> Task to complete
Reproduce the data below word for word.

> Supplied material
━━━━━━━━━━━━━━━━━━━━━━━━━━━━━━
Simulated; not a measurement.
{"formula": "Ba2ErSbO6", "space_group": "Fm-3m", "property": "effective masses", "method": {"name": "r²SCAN without spin–orbit coupling or phonons, as the bare bands' conductivity masses, averaged over each edge's carriers at 300 K", "program": "Our DFT code and BoltzTraP2 26.3.1", "known_error": "We have no test with 4f electrons in the core, and in our tests against HSE06 with spin–orbit coupling, r²SCAN's mean masses were 8% off for the electrons of 12 semiconductors and 13% off for the holes of nine, which were mostly too light."}, "notes": ["The distance to the next band is the least at one k-point, among the states within 0.1 eV of the edge.", "Real 4f levels, which are left out, can lie within the gap, and then take the place of a band edge.", "The remaining notes are on the crystal's structure and ground state.", "Er is calculated as trivalent, with its 4f electrons held in the core, so their moment and levels are left out. Its PAW file is pslibrary's, regenerated with an added f projector that was set by agreement with VASP.", "The gap in r²SCAN is usually too narrow, but the 4f levels that are left out, above all Pr's and Tb's, can really lie inside a wide gap, and make the real one narrower still.", "The ground state's values with spin–orbit coupling are our DFT code's without it, plus the changes that VASP finds in r²SCAN, since our DFT code can't add it with our PAW files that hold 4f electrons in the core."], "values": {"electron_mass_mₑ": 0.41, "electron_density_of_states_mass_mₑ": 0.4, "effective_density_of_conduction_states_at_300_K_per_cm3": 6.3e+18, "conduction_bottom_at": "Γ", "distance_to_the_next_conduction_band_eV": 0.7, "hole_mass_mₑ": 2.2, "hole_density_of_states_mass_mₑ": 7.2, "effective_density_of_valence_states_at_300_K_per_cm3": 4.8e+20, "valence_top_at": "Γ", "distance_to_the_next_valence_band_eV": 0.0}, "structure": {"cell": {"a": 8.393}, "sites": [["Ba", "8c", 0.25, 0.25, 0.25], ["Er", "4a", 0, 0, 0], ["Sb", "4b", 0.5, 0.5, 0.5], ["O", "24e", 0.2626, 0, 0]], "relaxed_in": "r²SCAN", "starting_structure": "a measured one from the Crystallography Open Database"}, "ground_state": {"method": "r²SCAN", "program": "our DFT code", "energy_above_hull_meV_per_atom": 0, "magnetic_order_without_4f_moments": "none"}, "notes_on_the_results": {"notes": ["Three bands meet at the valence top."]}, "run_times": {"this_property": ["Our DFT code, r²SCAN single point with band energies, 4 runs (10 atoms, 4×4×4 k-mesh): from 5 s (bands at 10 k-points) to 13 s (bands at 142 k-points) on 4 vCPUs (AMD EPYC), summing to 37 s.", "Our DFT code, r²SCAN single point with band energies, 2 runs (10 atoms, 4×4×4 k-mesh, bands at 320 k-points): 8 to 15 s each on 16 vCPUs (AMD EPYC).", "BoltzTraP2, band interpolation and Boltzmann transport (10 atoms, 4 bands, 256 irreducible k-points): 12 s on 4 vCPUs (AMD EPYC).", "Together these used 9.4 vCPU-minutes."]}}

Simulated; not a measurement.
{"formula": "Sr2Fe2As2N", "space_group": "C2/m", "property": "magnetic ground state among collinear orders", "method": {"name": "r²SCAN", "program": "dft", "known_error": "On insulators without a U in our tests, it told rightly whether a magnet has a net moment or is an antiferromagnet in 124 of 135, missed measured ordered moments by 0.4 μB on average, and gave an order to 9 of 22 that really have none. Its competing phases and elements may have used any of our builds. Put on one zero, their energies agreed within 0.13 meV per atom in nine of ten, but about one magnetic run in fifty ended in another state."}, "notes": ["The moments are spins alone, and a site's is that within a sphere whose radius is about 0.4 of its atom's shortest bond.", "r²SCAN's large moments can open a gap in a chalcogenide or pnictide of Fe, Co or Ni that is really a metal, as FeSe is, though a real gap may also be over twice as wide."], "caution": "Some of these results are doubtful; see the notes after them.", "structure": {"cell": {"a": 11.432, "b": 3.969, "c": 7.228, "beta": 122.27}, "sites": [["Sr", "4i", 0.4489, 0, 0.7056], ["Fe", "4i", 0.1798, 0, 0.066], ["As", "4i", 0.1875, 0, 0.7301], ["N", "2a", 0, 0, 0]], "relaxed_in": "r²SCAN", "starting_structure": "a calculated one from the Alexandria database"}, "values": {"magnetic_order": "antiferromagnetic", "kind_of_order_is_decided_in_this_method": true, "net_moment_μB_per_formula_unit": 0.0, "site_moments_μB": {"Fe": [2.74, -2.74]}, "list_of_orders": [{"order": "the ground state's order (spins opposed in half of the Fe–Fe pairs at 2.91 Å, all at 3.87 Å, all at 6.72 Å and all at 7.06 Å)", "energy_meV_per_magnetic_atom": -428}, {"order": "spins opposed in half of the Fe–Fe pairs at 2.91 Å, all at 3.87 Å, all at 6.72 Å and none at 7.06 Å", "energy_meV_per_magnetic_atom": -423}, {"order": "spins opposed in half of the Fe–Fe pairs at 2.91 Å, all at 3.87 Å, none at 6.72 Å and all at 7.06 Å", "energy_meV_per_magnetic_atom": -416}, {"order": "spins opposed in half of the Fe–Fe pairs at 2.91 Å, all at 3.87 Å, none at 6.72 Å and none at 7.06 Å", "energy_meV_per_magnetic_atom": -410}, {"order": "parallel spins", "energy_meV_per_magnetic_atom": 0}]}, "ground_state": {"method": "r²SCAN", "program": "dft", "energy_above_hull_meV_per_atom": 0}, "notes_on_the_results": {"notes": ["By their coarse meshes of k-points, the list's energies can be several meV off.", "Spins are opposed in half of the Fe–Fe pairs at 3.01 Å and in all at 3.69 Å. The pairs that N bridges at over 140° are Fe–N–Fe at 3.69 Å (180°), all opposed.", "This is the lowest state found from 15 collinear starts. The list's distances and energies, per Fe, are from rougher runs with fewer k-points, on the structure relaxed from parallel spins. With the two compared states relaxed and with the full k-points, this state lies 492 meV per Fe below parallel spins. The list leaves out further states, from −261 up. In the list, the state at 0 is a metal.", "In its magnetic order, a distortion shifts atoms by up to 0.02 Å, which is averaged out in the structure that is given."]}}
━━━━━━━━━━━━━━━━━━━━━━━━━━━━━━
> Result of this task
Simulated; not a measurement.
{"formula": "Ba2ErSbO6", "space_group": "Fm-3m", "property": "effective masses", "method": {"name": "r²SCAN without spin–orbit coupling or phonons, as the bare bands' conductivity masses, averaged over each edge's carriers at 300 K", "program": "Our DFT code and BoltzTraP2 26.3.1", "known_error": "We have no test with 4f electrons in the core, and in our tests against HSE06 with spin–orbit coupling, r²SCAN's mean masses were 8% off for the electrons of 12 semiconductors and 13% off for the holes of nine, which were mostly too light."}, "notes": ["The distance to the next band is the least at one k-point, among the states within 0.1 eV of the edge.", "Real 4f levels, which are left out, can lie within the gap, and then take the place of a band edge.", "The remaining notes are on the crystal's structure and ground state.", "Er is calculated as trivalent, with its 4f electrons held in the core, so their moment and levels are left out. Its PAW file is pslibrary's, regenerated with an added f projector that was set by agreement with VASP.", "The gap in r²SCAN is usually too narrow, but the 4f levels that are left out, above all Pr's and Tb's, can really lie inside a wide gap, and make the real one narrower still.", "The ground state's values with spin–orbit coupling are our DFT code's without it, plus the changes that VASP finds in r²SCAN, since our DFT code can't add it with our PAW files that hold 4f electrons in the core."], "values": {"electron_mass_mₑ": 0.41, "electron_density_of_states_mass_mₑ": 0.4, "effective_density_of_conduction_states_at_300_K_per_cm3": 6.3e+18, "conduction_bottom_at": "Γ", "distance_to_the_next_conduction_band_eV": 0.7, "hole_mass_mₑ": 2.2, "hole_density_of_states_mass_mₑ": 7.2, "effective_density_of_valence_states_at_300_K_per_cm3": 4.8e+20, "valence_top_at": "Γ", "distance_to_the_next_valence_band_eV": 0.0}, "structure": {"cell": {"a": 8.393}, "sites": [["Ba", "8c", 0.25, 0.25, 0.25], ["Er", "4a", 0, 0, 0], ["Sb", "4b", 0.5, 0.5, 0.5], ["O", "24e", 0.2626, 0, 0]], "relaxed_in": "r²SCAN", "starting_structure": "a measured one from the Crystallography Open Database"}, "ground_state": {"method": "r²SCAN", "program": "our DFT code", "energy_above_hull_meV_per_atom": 0, "magnetic_order_without_4f_moments": "none"}, "notes_on_the_results": {"notes": ["Three bands meet at the valence top."]}, "run_times": {"this_property": ["Our DFT code, r²SCAN single point with band energies, 4 runs (10 atoms, 4×4×4 k-mesh): from 5 s (bands at 10 k-points) to 13 s (bands at 142 k-points) on 4 vCPUs (AMD EPYC), summing to 37 s.", "Our DFT code, r²SCAN single point with band energies, 2 runs (10 atoms, 4×4×4 k-mesh, bands at 320 k-points): 8 to 15 s each on 16 vCPUs (AMD EPYC).", "BoltzTraP2, band interpolation and Boltzmann transport (10 atoms, 4 bands, 256 irreducible k-points): 12 s on 4 vCPUs (AMD EPYC).", "Together these used 9.4 vCPU-minutes."]}}

Simulated; not a measurement.
{"formula": "Sr2Fe2As2N", "space_group": "C2/m", "property": "magnetic ground state among collinear orders", "method": {"name": "r²SCAN", "program": "dft", "known_error": "On insulators without a U in our tests, it told rightly whether a magnet has a net moment or is an antiferromagnet in 124 of 135, missed measured ordered moments by 0.4 μB on average, and gave an order to 9 of 22 that really have none. Its competing phases and elements may have used any of our builds. Put on one zero, their energies agreed within 0.13 meV per atom in nine of ten, but about one magnetic run in fifty ended in another state."}, "notes": ["The moments are spins alone, and a site's is that within a sphere whose radius is about 0.4 of its atom's shortest bond.", "r²SCAN's large moments can open a gap in a chalcogenide or pnictide of Fe, Co or Ni that is really a metal, as FeSe is, though a real gap may also be over twice as wide."], "caution": "Some of these results are doubtful; see the notes after them.", "structure": {"cell": {"a": 11.432, "b": 3.969, "c": 7.228, "beta": 122.27}, "sites": [["Sr", "4i", 0.4489, 0, 0.7056], ["Fe", "4i", 0.1798, 0, 0.066], ["As", "4i", 0.1875, 0, 0.7301], ["N", "2a", 0, 0, 0]], "relaxed_in": "r²SCAN", "starting_structure": "a calculated one from the Alexandria database"}, "values": {"magnetic_order": "antiferromagnetic", "kind_of_order_is_decided_in_this_method": true, "net_moment_μB_per_formula_unit": 0.0, "site_moments_μB": {"Fe": [2.74, -2.74]}, "list_of_orders": [{"order": "the ground state's order (spins opposed in half of the Fe–Fe pairs at 2.91 Å, all at 3.87 Å, all at 6.72 Å and all at 7.06 Å)", "energy_meV_per_magnetic_atom": -428}, {"order": "spins opposed in half of the Fe–Fe pairs at 2.91 Å, all at 3.87 Å, all at 6.72 Å and none at 7.06 Å", "energy_meV_per_magnetic_atom": -423}, {"order": "spins opposed in half of the Fe–Fe pairs at 2.91 Å, all at 3.87 Å, none at 6.72 Å and all at 7.06 Å", "energy_meV_per_magnetic_atom": -416}, {"order": "spins opposed in half of the Fe–Fe pairs at 2.91 Å, all at 3.87 Å, none at 6.72 Å and none at 7.06 Å", "energy_meV_per_magnetic_atom": -410}, {"order": "parallel spins", "energy_meV_per_magnetic_atom": 0}]}, "ground_state": {"method": "r²SCAN", "program": "dft", "energy_above_hull_meV_per_atom": 0}, "notes_on_the_results": {"notes": ["By their coarse meshes of k-points, the list's energies can be several meV off.", "Spins are opposed in half of the Fe–Fe pairs at 3.01 Å and in all at 3.69 Å. The pairs that N bridges at over 140° are Fe–N–Fe at 3.69 Å (180°), all opposed.", "This is the lowest state found from 15 collinear starts. The list's distances and energies, per Fe, are from rougher runs with fewer k-points, on the structure relaxed from parallel spins. With the two compared states relaxed and with the full k-points, this state lies 492 meV per Fe below parallel spins. The list leaves out further states, from −261 up. In the list, the state at 0 is a metal.", "In its magnetic order, a distortion shifts atoms by up to 0.02 Å, which is averaged out in the structure that is given."]}}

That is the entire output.